Sunday, 23 October 2011

Academic Writing New Groups

Congratulations on finding your way to the right place. I'm posting below the full text of an article about language learning. The essay question you get will not be strictly 'methodology' so don't worry if that's not your strong point. You may just read and reflect or print out and make a few notes to bring with you to class, as you wish. Quotations, however, will be appreciated.

Learning Disabilities and Foreign Language Learning

By: Robin L. Schwarz (1997)

Foreign language study is an increasingly prominent part of education everywhere. Not only are high school students nearly always required to study a foreign language, but many lower and middle schools have added foreign languages to their curricula, whether as an enrichment or a requirement. Foreign language "magnet" schools have been created in some school districts and seem to be very popular. And of course, it's more common than not that colleges and universities require foreign language study for graduation. For the student unencumbered by a learning disability, foreign language study is indeed an enriching and rewarding experience. For the learning disabled student, however, it can be an unbelievably stressful and humiliating experience, the opposite of what is intended.

While it has long been recognized in the learning disabilities field that foreign language study would be a terrific challenge to learning disabled students, somehow this fact has been widely ignored in the field of foreign language instruction and in schools in general until very recently. Teachers of ESL students have also recognized that there are students who have great difficulty mastering English because of learning disabilities. This fact has added some urgency to the need for recognition of this problem. As more research is being done and more teachers are recognizing the problem, more solutions are being created for the student facing the challenge of learning a foreign or second language and the teachers who teach them.

How can learning disabled students be taught foreign languages?

Once they had pinpointed what they felt was the root of the foreign language learning problem, Ganschow and Sparks began investigating ways that learning disabled students could be helped to learn a foreign language. At least two approaches to foreign language instruction different from "normal" or traditional language instruction have emerged as being effective.

The first and most researched approach is a response to Ganschow and Spark's findings that many, if not most, students having trouble with foreign language acquisition have phonological deficits in their first language.
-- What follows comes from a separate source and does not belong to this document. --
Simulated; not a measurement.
{"property": "adsorption energy", "adsorbate": "SiMe3(NC4H8)", "adsorbate_name": "trimethyl(pyrrolidino)silane", "adsorbate_formula": "C7H17NSi", "surface": "bare Ru(0001)", "series": ["Adsorption of trimethylsilyl compounds, Me3SiX, on bare Ru(0001), changing the group X", "Adsorption of SiMe3(NC4H8) on the close-packed faces of bare metals, changing the metal", "Adsorption of SiMe3(NC4H8) on the metals, nitrides and oxides that meet in selective deposition, changing the surface", "Adsorption of SiMe3(NC4H8) on Ru(0001), changing how the surface is ended"], "definition": "The energy of the slab with one adsorbate, less those of the relaxed clean slab and the free adsorbate, so that a negative one means binding. It has no zero-point, thermal or spin–orbit term.", "method": "Plane-wave PAW DFT, with a dipole correction and Gaussian smearing of 0.2 eV, extrapolated to none. r²SCAN+rVV10 relaxed the slabs at a cutoff of 570 eV with a shifted 2×2 mesh, and their energies are single points with a shifted 3×3 mesh. rev-vdW-DF2 and vdW-DF2 each relaxed the lowest structure and its references again, with no search of its own (so a looser form may be lower in it) and with the slab scaled to its own lattice, at 510 eV (570 for vdW-DF2). The free adsorbate is in a box, at Γ with 0.01 eV of smearing, relaxed from a conformer that the learned potential OrbMol chose. The DFT code's cutoffs are the middle of a smooth edge, and its single points have its search for lower electronic states. The slab's runs have no spin.", "slab": "The slab was cut from the bulk crystal, with 4 atomic layers. The lowest 2 are held at the bulk's places. Its cell has 64 Ru, and one adsorbate on one side, which is 0.99 per nm².", "search": "The learned potential PET-MAD with D3 and another learned potential proposed poses from 240 starts and 48 further moves. DFT took a few steps in 10 trials, and went on to relax 4. The search was for the whole molecule, and didn't look for its reactions, whose products may lie much lower. Starts were put in contact, so a barrier may lie between the gas and a structure here.", "known_errors": "Against 16 measured energies of NH₃ and small organic molecules on Cu, Ag, Au and Pt, r²SCAN+rVV10 failed our check. It missed them by 0.22 eV on average (31% of their mean), always binding too strongly, and changes between like cases by 0.22 eV (42%). The other methods' errors in the energies were 11% in rev-vdW-DF2, 34% in vdW-DF2 and 55% in RPBE (4 cases). None of those adsorbates had Si. Against the RPA on its own structures, on Cu, Ru, Mo and TiN, r²SCAN+rVV10 bound molecules more strongly by 0.42 eV on average (44%, in 38 cases), and atoms and radicals by 0.45 eV (12%, in 17). rev-vdW-DF2 did so by 21% and 13%. In 70 random cases, two searches that were at least as thorough as this one differed by over 0.05 eV in five (by up to 1.2 eV, or about 50%), and in a sixth only one of them found a minimum with the molecule whole. So a lower structure is missed in a few per cent or more. In 25 cases, 1.3 to 2 times the area moved the energy by 0.02 eV on average (1%), and 0.19 at most. On ten metallic faces two more held layers moved CO's and O's energies by 0.06 eV on average (2%), and by 0.13 at most.", "notes": ["Relaxed again without the slab, the molecule ended 0.01 eV below its first form in r²SCAN+rVV10, and the energies count from that lower one."], "adsorption_energy_eV": {"r²SCAN+rVV10": -1.51, "rev-vdW-DF2": -1.2, "vdW-DF2": -0.78}, "agreement": "The 3 functionals agree on the sign. They span 0.73 eV, or 48% of r²SCAN+rVV10's value.", "log10_of_the_desorption_rate_per_s": {"about": "Only an estimate, which takes the binding energy for the barrier. Its prefactor of 1e16 per second is assumed, and could be off by two or three powers of ten. Each 0.1 eV of error in the energy is about another, and r²SCAN+rVV10 mostly binds too strongly, so the true rate is probably higher, and may lie outside the range. A reaction may come first.", "150 °C": {"r²SCAN+rVV10": -2, "range_over_the_functionals": [-2, 7]}, "300 °C": {"r²SCAN+rVV10": 3, "range_over_the_functionals": [3, 9]}}, "in_r²SCAN+rVV10": {"geometry": {"about": "A bond here is a distance within 0.4 Å of the sum of two covalent radii, or 0.3 Å with H.", "binding": "Its N is bonded to 1 Ru of the surface.", "bonds_to_the_surface": {"adsorbate N (which had bonds to 2 C and 1 Si) to surface Ru": {"ang": [2.41], "bond_index_ICOBI": [0.26]}}, "height_of_its_lowest_N_over_the_outermost_Ru_ang": 2.51, "its_most_changed_bonds_free_and_adsorbed_ang": {"Si–N": [[1.724, 1.806]], "C–N": [[1.465, 1.508], [1.47, 1.503]], "C–H": [[1.092, 1.109], [1.094, 1.111], [1.092, 1.104], [1.098, 1.11]]}, "angles_free_and_adsorbed_deg": {"at its bonded N": [[110.1, 122.0, 123.6], [105.8, 106.6, 110.8]]}, "largest_move_in_the_slab_but_for_H_ang": {"Ru": 0.11}, "shortest_distance_to_its_periodic_images_ang": 4.19}, "parts_of_the_energy_eV": {"straining_the_slab": 0.11, "straining_the_adsorbate": 0.39, "between_its_periodic_images_without_the_slab": -0.02, "joining_the_two_in_those_shapes": -1.99}, "rVV10's_term_within_the_whole_eV": -0.92, "bader_charges_e": {"net_on_the_adsorbate's_atoms": 0.02, "at_its_closest_bonds_before_and_after": {"adsorbate N (which had bonds to 2 C and 1 Si)": [-1.51, -1.38], "surface Ru": [-0.06, 0.08]}}, "dipole_of_the_free_adsorbate_debye": 0.63, "work_function_clean_and_covered_eV": [5.15, 3.42], "d_band_centre_of_the_clean_site_from_the_fermi_level_eV": {"Ru": -1.59}, "other_relaxed_structures": [{"binding": "Its N is bonded to 1 Ru of the surface; 2 of its H are each bonded to 1 Ru of the surface.", "closest_bonds": ["adsorbate N (which had bonds to 2 C and 1 Si) to surface Ru, 2.42 Å", "adsorbate H (which had bonds to 1 C) to surface Ru, 2.04 Å"], "energy_from_the_same_zero_eV": -1.46}, {"binding": "1 of its H is bonded to 1 Ru of the surface.", "closest_bonds": ["adsorbate H (which had bonds to 1 C) to surface Ru, 2.00 Å"], "energy_from_the_same_zero_eV": -1.27}], "structure": {"about": "In Å, from the slab's nearest atom, with z along the outward normal.", "cell_ang": [[10.788, 0.0, 0.0], [-5.394, 9.343, 0.0], [0.0, 0.0, 30.0]], "adsorbate": ["Si -1.15 3.68 3.43", "C 0.48 4.44 2.98", "H 0.46 5.12 2.10", "H 0.79 5.10 3.80", "H 1.29 3.72 2.82", "C -2.59 4.84 3.20", "H -3.18 4.64 2.29", "H -3.30 4.76 4.03", "H -2.26 5.88 3.14", "C -1.02 3.25 5.25", "H -0.90 4.18 5.81", "H -1.90 2.75 5.65", "H -0.15 2.63 5.48", "C -1.36 0.06 3.75", "C -2.76 0.22 3.16", "C -2.87 1.71 2.94", "N -1.49 2.16 2.52", "C -0.55 1.07 2.94", "H -1.36 0.32 4.81", "H -0.96 -0.95 3.64", "H -2.82 -0.34 2.20", "H -3.56 -0.18 3.78", "H -3.62 1.98 2.18", "H -3.17 2.20 3.87", "H 0.32 1.46 3.46", "H -0.14 0.56 2.04"], "nearest_atoms_of_the_slab": ["Ru 0.00 0.00 0.00", "Ru 0.00 4.70 0.02", "Ru -2.72 -0.02 -0.01", "Ru -4.08 2.35 0.00", "Ru -2.72 4.71 0.01", "Ru -1.37 2.35 0.12", "Ru 1.34 7.03 -0.01", "Ru 1.37 2.34 -0.01", "Ru 2.71 4.69 -0.01", "Ru -5.41 4.68 0.00", "Ru -1.35 -2.34 0.00", "Ru -1.36 7.04 0.00", "Ru -5.42 0.01 0.00", "Ru -4.05 7.03 0.00", "Ru 2.70 0.01 0.00", "Ru -6.76 2.35 0.01"]}}, "as_the_other_functionals_relaxed_it": {"rev-vdW-DF2": {"lattice_longer_by_percent": 0.5, "bond_from_its_N_to_Ru_ang": 2.46}, "vdW-DF2": {"lattice_longer_by_percent": 3.6, "binding": "No atom of it is within bonding distance of the surface, and it has no ordinary hydrogen bond.", "distance_from_its_H_to_Ru_ang": 2.53}}, "orbital_levels_from_the_vacuum_eV": {"about": "An empty level within 1.2 eV of the vacuum is left out.", "r²SCAN+rVV10": {"free_adsorbate": {"highest_filled": -4.74}}}, "runs_below": "They are those on the slab with its adsorbate, and any that ran out of memory. The references' had like inputs, and are left out with their warnings. The first steps were stopped after six on purpose, which the DFT code can call a failure.", "run_times": ["run in the DFT code that needed more memory, 2 runs: 47 to 68 s each on 8 vCPUs (AMD EPYC).", "relaxations with a learned potential, and not DFT (90 atoms): 23 s on one shared H100.", "search for poses with the learned potential PET-MAD-S 1.6.0 and D3 (90 atoms): 1,760 s on 16 vCPUs (AMD EPYC).", "r²SCAN+rVV10 first steps from several poses in the DFT code, 3 runs (90 atoms): 770 to 1,449 s each on 8 vCPUs (AMD EPYC).", "r²SCAN+rVV10 relaxation, 4 runs (90 atoms): 111 to 828 s each on 8 vCPUs (AMD EPYC).", "r²SCAN+rVV10 single point, 3 runs (90 atoms): 417 to 850 s each on 8 vCPUs (AMD EPYC).", "rev-vdW-DF2 relaxation (90 atoms): 548 s on 8 vCPUs (AMD EPYC).", "rev-vdW-DF2 single point (90 atoms): 126 s on 8 vCPUs (AMD EPYC).", "vdW-DF2 relaxation (90 atoms): 653 s on 8 vCPUs (AMD EPYC).", "vdW-DF2 single point (90 atoms): 56 s on 16 vCPUs (AMD EPYC)."]}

Ganschow and Sparks theorized further that to help these students, the sound system of the target language must be very explicitly taught. In order to test this theory, Ganschow and Sparks collaborated with a high school Spanish teacher who had learned about the Orton-Gillingham method of teaching phonology, reading and spelling to very significantly learning disabled students. In this method, sounds are presented in a highly structured fashion with a great deal of visual, kinesthetic and tactile practice and input. The Spanish teacher, Karen Miller, has tested the effectiveness of teaching Spanish to learning disabled students using the Orton-Gillingham approach. The research on her students has shown quite conclusively that LD students taught Spanish in this way have been able to learn and retain it. Another collaborator, Elke Schneider, has had similar results teaching German to LD students.

In their studies on Karen Miller's students, Ganschow and Sparks found that by being taught phonological skills in one language, the students improved their phonological awareness in English also. This finding has led to a variation on the method of teaching phonology in the target language: teach the fundamentals of phonology in the student's native language before foreign language instruction begins. That is, students are taught to recognize phonemes, to decode, or read words, efficiently and to encode, or apply the sounds to the written language. Basically, they learn what language is and how its sounds and parts function. Application of this knowledge to the language they are trying to learn is the next step. This has proven an effective remediation as well. In fact, so strongly do Ganschow and Sparks believe this, they now recommend very strongly that such phonological skills be much more heavily stressed when children are learning to read. They feel students' reading and language skills will be much stronger, and future problems with foreign language acquisition will be headed off for many.

The second approach to language instruction which has been effective has been to adapt the foreign language courses according to principles of instruction known to be effective for LD students. This means making such changes as reducing the syllabus to the essential elements, slowing the pace of instruction quite considerably, reducing the vocabulary demand, providing constant review and incorporating as much visual/tactile/kinesthetic (i.e. multisensory) stimulation and support as possible. Many of these course adaptations were also responses to the specific complaints and requests of foreign language students having trouble in their classes. Furthermore, in some schools there are courses designed for the student strong in listening and speaking skills but weak in reading and writing, and vice versa. The University of Colorado at Boulder has shown this latter approach to be effective in Latin and Spanish courses adapted for LD students. A phonological component is part of this adapted curriculum.